October 12, 2012
by Laura Pochodylo '14
Nestled among the booths of local farmers and vendors at the 2012 Galesburg Farmers' Market, two Knox College students have been operating their own stand, cooking up sustainably produced food.
YJ Yi, a senior from Seattle, Washington, and Evan Lewitus, a senior from Annapolis, Maryland, make up the Back2Basics Food Stand team. They share interests in sustainable food systems and utilizing healthy, local ingredients. (Photo above: Evan Lewitus, left, and YJ Yi prepare food at Back2Basics stand at the Galesburg Farmers' Market.)
"I try to show the customers at the farmers' market that cooking with local produce can be easy and delicious," said Yi, an English literature major. "Our menu is never the same because we try to use local, seasonal ingredients. We cook on-site for most of our menu because we try to keep things as fresh as we can."
Back2Basics has featured such fare as breakfast burritos, vegetable scones, sausage sandwiches, and seasonal vegetable kabobs.
Yi's interest in cooking and food systems blossomed during her time at Knox. She has worked as a sous chef at En Season Café in Galesburg, writes a food blog, and hopes to one day own a food truck business.
"I want to support sustainable businesses and hopefully pursue a career in my own sustainable food business," Yi said. "Currently, I am doing my senior research on starting a catering system in Wisconsin."
Lewitus and Yi are committed to contributing to the community at the market, and to the local food scene in general.
"I enjoy providing nutritional food to people and the whole (idea of) supporting local economies," said Lewitus, who has one major in anthropology-sociology and a self-designed major in food systems. "The local farmers are really nice people, and they really do deserve a little more attention and popularity."
He is considering a career in food systems development.
Yi said she continues to learn more about cooking and local agriculture, making time to work outside of Knox and interact with farmers and other people with "mutual food interests." She believes a strong connection with the Galesburg community has enriched her education.

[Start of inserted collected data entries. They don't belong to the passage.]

- In2B2PAs3(010) surface (space group Cm), 9.3 Å slab: DFT (PBEsol) ionization potential 4.4 eV
- ScYRb2S4(11-20) surface (space group P-3m1), 5.9 Å slab: DFT (r2SCAN) ionization potential 4.3 eV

First-principles data

Zr6RuO in Pmc21, (010) surface by r²SCAN → specific surface energy 1.86 J/m2
monoclinic Sr2Bi2O5 (strontium bismuth oxide) in P21/m by r²SCAN → STH level depth 1.19 eV, self-trapping energy of the hole polaron 0.11 eV
trigonal CdSbAs in P3m1 by r2SCAN+rVV10 → bulk modulus 54 GPa
monoclinic CuTaO3 (copper tantalum oxide) in C2/m, (110) facet by r²SCAN → adsorption energy of atomic hydrogen on a surface anion 0.90 eV
tetragonal praseodymium oxytelluride in I4/mmm by HSE06 (remark: 4f levels left out) → computed bandgap 2.36 eV [experiment: band gap = 2.6 eV (powder, diffuse reflectance)]
Cu2ZnIn2S5 in C2221 by r2SCAN+rVV10 → donor level depth E_C − E_D (hydrogenic model) 15.0 meV, effective donor Bohr radius a_D 45.3 Å, total (electronic + ionic) dielectric constant ε_0 for screening of a point charge 10.6
CaGeSe2 in Pm by DD-RSH-CAM with spin-orbit coupling → computed DD-RSH-CAM minimum direct gap minus fundamental gap 0.00 eV
cubic calcium peroxide in Pa-3 by r²SCAN → net spin moment 0.00 Bohr magnetons per atom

"Farmers love it when you come out to volunteer on their farm, and it has helped me so much to understand what grows locally and how difficult it can be to plan out a season's harvest," Yi said. "All of my connections in the community have helped me better understand the nutritional value in local food, and the feeling of achievement in the produce you harvest, (and) also, from a business perspective, what's marketable."
Running a food stand, acquiring permits, and writing a business plan have all been helpful learning experiences for the pair.
"Before entering this business, I never knew it would be so hard to get permits and certificates for running a food stand," Yi said. "It has definitely helped me plan for starting my own food truck business in the future."